The man wearing that jersey wants to be like Messi. Why else would he be willing to shell out $200 to signal to the world that he's committed to emulate him? What part of Messi he wants to be, I don't know. The fame? The money? The ability to dribble past 8 opponents? The tax cheat? That fact is somebody told him when he was a young boy that to be like him was a worthy goal. And now he wears the jersey of the team he plays at (whatever it is). 

The sad part is, we are all the Messi Jersey Guy. Every decision we make is based one way or another --consciously or not-- on an external model we want to emulate. It might be Daniel Craig's Bond showing us how cool it would be to wear an Omega...

...or the colleague who showed up to work today on a new car and made you now want that very car. Or quite simply, your college classmates who wanted to go into investment banking or consulting because... well, that was the sexy thing to do, and now you want to book job interviews in the industry... because, if they want it, it must be because it's good (I suppose). 

Hence, individuality does not exist. At least not in the sense peddled in western liberal democracies. Our psychological self-determination is a mirage that allows us to navigate in blissful ignorance the consumer economy. 

By the time you chose that very unique name for your new baby (which you thought no one else would pick) a cascade of babies had already been named "Isabella", (sorry). Like you, every woman wanted to be the Twilight girl. You want what you want because somebody else wanted it first, or else you would not know about it. This is independent from whether you know it or not. And that is totally fine, as long as you don't tramp on other people to achieve it. It is perfectly healthy to want to better yourself because you caught yourself in a competitive race with someone in your social circle who also wants to better him/herself. Constructive competitiveness is actually what placed a man on the moon after all. Kennedy competed with the Russians on the space race by unleashing the better angels of human ingenuity, and devoted the resources needed to spark the Apollo program. No zero-sum-game mentality. Trump competed with the Chinese on the AI race by blacklisting Huawei and choking the Asia giant with tariffs, hurting the US in the process. There's constructive competitiveness, and then there's destructive competitiveness. Pick Kennedy, please.  

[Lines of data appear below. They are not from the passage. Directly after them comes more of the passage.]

Computed values

We ran PBE0-D3(BJ)//ωB97X-D3(BJ) on the SnF2 + F⁻ channel of DEA to gaseous SnF3 (remark: not checked against measurements) and found that its E_th (thermochemical, 0 K) is -0.66 eV.
We ran transition-state theory on ωB97M-V//r²SCAN+rVV10 on the reaction O-H* + WF6 → O-WF5* + HF (first ligand exchange) on hydroxylated α-Al2O3(0001), with 15.3 bridging OH per nm² (1.37 nm² cell) (remark: r2SCAN+rVV10 missed its lab check on barriers; the products lie above the transition state) and found that its log10 of the rate constant in s⁻¹ from an intermediate at 100 °C is 7.4, its log10 of the rate constant in s⁻¹ from an intermediate at 200 °C is 8.8, its log10 of the rate constant in s⁻¹ from an intermediate at 300 °C is 9.6 and its log10 of the rate constant in s⁻¹ from an intermediate at 400 °C is 10.2.
When Ta in place of one Si atom 4.4 Å below the Si-terminated tetragonal WSi2(112) surface is calculated with RPBE on rescaled rev-vdW-DF2 geometries (remark: the same calculation in rev-vdW-DF2 missed its lab check on pure metals), the formation energy of substitutional Ta on the Si site (referenced to the elemental solids) is 1.51 eV.
When Si-Si bond oxidation by H2O2 in water (silicon cluster model SiH2(OH)-Si(OH)3) (3 further explicit waters, etchant at 1 mol/L, multistep oxidation) is calculated with DLPNO-CCSD(T)/CBS//B3LYP-D4 plus ωB97M-V/SMD solvation (remark: this method missed its lab check; the change with temperature is unreliable), the common logarithm of the transition-state theory (TST) rate per bond per second in 1 molar etchant at 80 °C is -2.8.
When Cu on Hf's site in HfZrO4 in Pc (net spin 1 μB at charge -2 and 0 μB at charge -3) is calculated with DFT-r2SCAN (remark: one vibration describes it poorly; such values missed their lab check), the Huang–Rhys S of the final charge state -2 after a vertical transition at the geometry of charge state -3 is 53, the effective vibrational quantum ħΩ at charge -2 along the generalized coordinate Q between charge states -2 and -3 is 23 meV, the Huang–Rhys S of the final charge state -3 after a vertical transition at the geometry of charge state -2 is 40 and the effective vibrational quantum ħΩ at charge -3 along the generalized coordinate Q between charge states -2 and -3 is 17 meV.
When an O atom (bonded to 1 In and 2 Ga; 3.62 Å from the defect) at interstitial H (charge +1; as a hydroxyl; nearest metals Ga at 2.3 Å, Zn at 2.5 Å, Zn at 2.9 Å, In at 3.0 Å and In at 3.1 Å) in amorphous In-Ga-Zn oxide (In:Ga:Zn = 2:2:1) is calculated with DFT-r2SCAN (remark: not checked against measurements; a learned potential made the glass; without the cell's charged background, about 0.2 eV higher per unit of positive charge; with the core hole its sign may differ), the ΔE_B(O 1s, initial state) with respect to the pristine-film O average is 0.18 eV and the initial-state O 1s core-level shift (CLS) from the same atom's binding energy in the pristine structure is 0.10 eV.
We ran harmonic transition-state theory on r²SCAN+rVV10//rev-vdW-DF2 on the reaction MoO2F2* + H* → MoO2F* + HF* on the Mo(110) surface (remark: the same calculation in rev-vdW-DF2 missed its lab check on barriers; only an estimate, as no saddle converged) and found that its log10 k_fwd (s⁻¹ per site, unit coverages) at 200 °C is -6.3, its log10 k_fwd (s⁻¹ per site, unit coverages) at 300 °C is -2.6, its log10 k_fwd (s⁻¹ per site, unit coverages) at 400 °C is 0.1 and its log10 of the reverse rate constant in s⁻¹ at 300 °C, per site at unit coverages is 9.1.
We ran r²SCAN+rVV10 on the reaction Si-O + H2 → Si-H + H-O of one molecule with one Si-O bond in Si40O40N18C10H14 model of amorphous SiOCN with 11 at.% hydrogen (at one 1.62 Å bond picked as typical, with the attacked Si bonded to 3 O and 1 N, and the leaving O to 2 Si at an angle of 120° to the bond, in the product) (remark: the glass is a bond-switching model; the attacked bond doesn't fully break) and found that its net Bader charge of the silicon atom under attack is 3.13 e, its leaving O Bader charge is -1.52 e, its atoms-in-molecules (AIM) net charge of the molecule's attacking hydrogen is -0.69 e and its QTAIM charge of the transferred H atom is 0.67 e.
When the reaction Ru(tmm)(CO)3 → Ru(tmm)(CO)2* + CO* (Ru(tmm)(CO)3 = tricarbonyl(trimethylenemethane)ruthenium) at a full inhibitor layer of N,N-dimethylaniline (bound by PhNMe2 → C8H10N* + ½ H2; 2.2 per nm²) on bare TiN(100) surface (1.78 nm² cell, gas at 10 Pa) is calculated with transition-state theory on optB88-vdW//r²SCAN+rVV10 (remark: not checked against measurements; its electronic state is in doubt; with estimated vibrations), the Arrhenius activation energy for reaction from the adsorbed state (250 °C) is 1.88 eV, the lg(k/s⁻¹) for the reaction starting from the adsorbed state, 250 °C is -6.8 and the log10 of the one-way (forward) rate per site in s⁻¹ at 250 °C, with no reverse reaction is -14.7.
When HfCl4 adsorbed on a full inhibitor layer of butanethiol (bound by BuSH + OH* → C4H9S* + H2O; 5.6 per nm²), less one molecule per cell, on Cu2O(100) with a bridging OH density of 5.6 nm⁻², as a model of the native oxide on Cu (1.43 nm² cell, gas at 10 Pa) is calculated with transition-state theory on r²SCAN+rVV10 (remark: not checked against measurements; with estimated vibrations), the log10 of the equilibrium fractional coverage by the intact molecule at 250 °C, ignoring reactions is -9.5.
We ran DFT-HSE06 on F_O in amorphous In-Ga-Zn-O (In:Ga:Zn = 2:3:1) (at an O site originally bonded to Ga at 1.83 Å, In at 2.01 Å, In at 2.33 Å) (remark: a learned potential made the glass; not checked against measurements; one site in one model; the ion has left its site, so it's more like an interstitial near a neutral vacancy) and found that its E_c − ε(+/−) is 0.01 eV.
When a Ga atom (bonded to 4 O; 3.55 Å from the defect) at an O vacancy holding one H (charge +1; as H on metal; the missing O was bonded to 1 In, 1 Ga and 2 Zn; nearest metals In at 2.0 Å, Zn at 2.3 Å, Zn at 2.4 Å, Ga at 2.7 Å and Zn at 3.5 Å) in amorphous mixed oxide of indium, gallium and zinc in the atomic proportions 1:1:2 is calculated with DFT-r2SCAN (remark: such values missed their lab check; a learned potential made the glass; includes a lasting rearrangement of the glass), the nuclear quadrupole coupling constant C_Q of ⁷¹Ga is 12.0 MHz and the asymmetry parameter η of the electric field gradient tensor is 0.83.
When MoCl5 adsorbed on a full inhibitor layer of tris(dimethylamino)(methyl)silane (bound by SiMe(NMe2)3 + H* → SiC5H15N2* + C2H7N; 1.4 per nm²) on amorphous SiO2 with 4.1 OH per 100 Å² of surface (1.45 nm² cell) is calculated with optB88-vdW//r²SCAN+rVV10 (remark: not checked against measurements; one patch of a glass that a learned potential made; the adsorbed precursor is ionized, so this holds only at about one per cell; the slab has a lower form), the molecular adsorption energy (negative if bound) is -0.98 eV.
We ran DFT-r2SCAN on an In atom (bonded to 5 O; to 6 O without the defect; 2.64 Å from the defect) at an O vacancy (charge 0; the missing O was bonded to 2 In, 1 Ga and 1 Zn; nearest metals Ga at 2.0 Å, Zn at 2.5 Å, In at 2.6 Å, In at 2.9 Å and Zn at 3.3 Å) in underdense amorphous InGaZnO4 of density 4.75 g/cm³ (remark: not checked against measurements; a learned potential made the glass; with the core hole its sign may differ) and found that its ΔE_B(In 1s, initial state) with respect to the pristine-film In average is 0.04 eV and its initial-state In 1s core-level shift (CLS) from the same atom's binding energy in the pristine structure is 0.22 eV.
When the V_Ge defect in zinc-blende SiGe (an ordered alloy, charge -3, spin 1/2, about C2v symmetry, nucleus: Si with 3 Ge at 2.47 to 2.56 Å and 1 Si at 2.73 Å, with the most spin, mean of 2 alike) is calculated with r²SCAN on HSE06 geometries (remark: a lower, rearranged state exists; the state is in doubt), the N↑ − N↓ in the atom's Voronoi cell is 0.179 electrons.
When AlMe3 adsorbed on bare hexagonal La2O3(0001) (coverage 0.83 per nm², intact) is calculated with HSE06-D3//r²SCAN+rVV10 (remark: not checked against measurements), the adsorption energy with respect to half a free trimethylaluminum dimer is -2.29 eV.
When the reaction Al(dmap)I* → AlI* + dmap* on Al/Ni-terminated NiAl(110) (dmap: 1-dimethylamino-2-propoxide) is calculated with RPBE//rev-vdW-DF2 (remark: this method puts whole depositions too far uphill), the reaction energy for separately adsorbed reactants and products is 1.05 eV.
We ran one-shot HSE06 on r²SCAN+rVV10 orbitals and geometries on a Pca2_1 HfO2 (001) slab in vacuum (6 cation layers) (polar axis c, 1×2 cell, with 2 × (OH⁻ added on the positive face and H⁺ added on the negative face), doped with 1 Mg for Hf and 1 O vacancy per 52 Å² cell, dopants in the middle layers) (remark: not checked against measurements; the doped film is only metastable) and found that its solution energy (taking up rock-salt MgO and giving off monoclinic HfO2) is 0.711 eV per Mg.
When a Cl atom (in CH3AlCl; bonded to Al, and to Rh of the surface) of reacted AlMe2Cl (split into CH3AlCl (on Rh) and CH3 (on Rh)) on bare Rh(111) (coverage 1.01 per nm²) is calculated with r²SCAN+rVV10 (remark: other products may be lower), the r(Cl-Al) is 2.27 Å, the length of the Cl-Rh bond to the substrate is 2.45 Å and the perpendicular height above the outermost heavy atom of the adsorbate-free substrate is 2.5 Å.
When a Si dangling bond (three Si back bonds) near the interface of ZrO2/SiO2/Si(001) (0.6 Å into the Si from interface 1, the upper (001) face of Si against SiO2, Fermi level at the VBM of Si, against H2 molecules) is calculated with DFT-HSE06 (remark: one site in one model; not checked against measurements), the E_f from the H-passivated site, q = +1 is 1.19 eV, the E_f from the H-passivated site, q = 0 is 1.18 eV and the E_f from the H-passivated site, q = -1 is 2.00 eV.
We ran ωB97M-V//ωB97X-D3(BJ) on SiF2(NH2)⁺ formation from gaseous SiF3(NH2)⁺ by neutral loss of F (remark: not checked against measurements) and found that its reaction energy for dissociation at 0 K is 3.80 eV.
We ran ωB97M-V/SMD//B3LYP-D4 on rupture of the Si–O linkage of Si(OSiH3)F2-OSiH3 (a molecular model of SiO2) in water on attack by HO2⁻ (whose O–O linkage stays intact) (3 further explicit waters, etchant at 1 mol/L, associative path) (remark: this method missed its lab check) and found that its gas-phase electronic contribution to ΔG‡ at 25 °C is 132.3 kJ mol⁻¹, its ΔΔG‡_solv (continuum model, 25 °C) is -58.6 kJ mol⁻¹, its ZPE part of the Gibbs barrier (25 °C) is -12.0 kJ mol⁻¹, its finite-temperature enthalpy correction to the Gibbs free energy barrier (without ZPVE) at 25 °C is -6.5 kJ mol⁻¹ and its entropic barrier −TΔS‡ at 25 °C is 15.6 kJ mol⁻¹.
We ran DFT-PBEsol on interstitial Ca in CaSi2 in R-3m (remark: not checked against measurements) and found that its E_f,eff (300 °C, stoichiometric composition) is 3.61 eV.
We ran scalar-relativistic ωB97M-V on the Cl–Te pair (neutral atoms, isolated) (lowest electronic state found, head-on collision, by centre-of-mass energy) (remark: not checked against measurements) and found that its minimum internuclear distance at a collision energy of 1000 eV is 0.590 Å and its minimum internuclear distance at a collision energy of 3000 eV is 0.3964 Å.
When IrAl(110) slab with Al/Ir termination and an AlCl adsorbate layer (1.02 nm² cell) is calculated with RPBE//rev-vdW-DF2 (remark: not checked against measurements), the average binding energy per adsorbate at 7.8 per nm², with negative meaning bound is -2.49 eV and the average binding energy per adsorbate at 8.8 per nm², with negative meaning bound is -2.30 eV.
When an O vacancy near the interface of Si4O5N2 on Si(001) (1.9 Å into the amorphous Si4O5N2 from interface 1, total charge 0, reaction: among the atoms of Si-Si + H2O, a step that breaks Si-Si and O-H and forms Si-H and Si-H) is calculated with RPBE + transition-state theory with a kT/h prefactor (remark: one path at one site in one model; a more direct path may be much lower; not checked against measurements), the decadic logarithm of the forward rate constant in 1/s, corrected for zero-point energy, at 125 °C is 5.4, the decadic logarithm of the forward rate constant in 1/s, corrected for zero-point energy, at 400 °C is 8.7, the zero-point-corrected log10 of the reverse reaction rate in s⁻¹ at 125 °C is 6.3 and the zero-point-corrected log10 of the reverse reaction rate in s⁻¹ at 400 °C is 9.3.
We ran vdW-DF2 on propene adsorbed on bare Cu(111) (coverage 1.14 per nm², intact) (remark: the same calculation in r2SCAN+rVV10 missed its lab check) and found that its adsorption energy, defined as E(adsorbate/surface) − E(surface) − E(free adsorbate) is -0.30 eV.
We ran r²SCAN+rVV10 on a freestanding ZrO2 membrane with (-111) faces and 5 cation layers, derived from the monoclinic P21/c polymorph (with 1 HF taken up on each face per 44 Å² cell) (remark: not checked against measurements) and found that its cation Bader charge averaged over cation layer 1 on both sides (layer 1 = outermost) is 2.67 e, its cation Bader charge averaged over cation layer 2 on both sides (layer 1 = outermost) is 2.68 e and its cation Bader charge averaged over cation layer 3 on both sides (layer 1 = outermost) is 2.67 e.
We ran LAK on r²SCAN geometries on an O atom (neighbours Zn at 1.95 Å (which has 4 O), Zn at 1.97 Å (4 O), Zn at 1.99 Å (4 O), Ga at 2.10 Å (4 O); 2.45 Å from the defect) at interstitial H (charge -1; as H on metal; nearest metals Ga at 1.6 Å, Ga at 2.4 Å, Zn at 2.4 Å, Zn at 2.9 Å and In at 3.2 Å) in amorphous mixed oxide of indium, gallium and zinc in the atomic proportions 5:1:6 (remark: such values missed their lab check; a learned potential made the glass; usually not the lowest form at this charge) and found that its ¹⁷O QCC (C_Q) is 1.14 MHz and its asymmetry parameter η of the electric field gradient tensor is 0.68.
When NiAs-type NiBi in P63/mmc (r2SCAN structure) is calculated with r²SCAN + Boltzmann transport with a constant mean free path (remark: not checked against measurements), the three-axis average of the transverse orbital MR at a field-mean free path product of 100 T nm is 0.94 %, the three-axis average of the transverse orbital MR at a field-mean free path product of 1000 T nm is 28 %, the longitudinal orbital magnetoresistance Δρ/ρ at Bℓ = 100 T nm, averaged over three axes is 0.46 % and the longitudinal orbital magnetoresistance Δρ/ρ at Bℓ = 1000 T nm, averaged over three axes is 12 %.
We ran r²SCAN with a full core hole on an O atom (of a hydroxyl; neighbours In at 2.08 Å (which has 5 O), In at 2.19 Å (6 O); H at 0.970 Å; 0.97 Å from the defect) at interstitial H (charge +1; as a hydroxyl; nearest metals In at 2.6 Å, In at 2.6 Å, Ga at 2.8 Å, In at 2.8 Å and In at 3.2 Å) in amorphous In-Ga oxide (In:Ga = 3:1) (remark: such values missed their lab check; a learned potential made the glass; includes a lasting rearrangement of the glass) and found that its O K-edge XAS onset shift vs. the same atom in the defect-free structure is 1.83 eV and its centre-of-gravity shift of the O K-edge absorption spectrum with respect to the same atom in the defect-free cell is 0.84 eV.
When the CF3OCF2 + F⁻ channel of DEA to gaseous CF3OCF3 (parent molecule: bis(trifluoromethyl) ether) is calculated with ωB97M-V//ωB97X-D3(BJ) (remark: not checked against measurements), the E_th (thermochemical, 0 K) is 2.10 eV.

Being aware of the imitation you're performing helps you legitimate the act of bettering yourself in your own mind. It gives you agency. It allows you to own up to it, and hone in on your skills. Heck, it allows you to switch models if needed. That awareness also helps you to be more discerning about where to pick those external models from. I'd venture to say that going fishing for them on social media is not good. 

To know that you want to be like Messi because he's the f*cking greatest helps. To know that you know  that you are imitating the greatest is even better. But to actually embrace the zeal Messi trains with and embody his craft is what will truly deliver you what you are after. 

And for that, you don't need to parade with a PSG Messi jersey telling the world you paid $200 for a t-shirt.       

    

Comments

  1. I agree with the constructive vs destructive line of competition. Like most things left unchecked or lack of open minded debate we can lose our way in pursuit of a goal.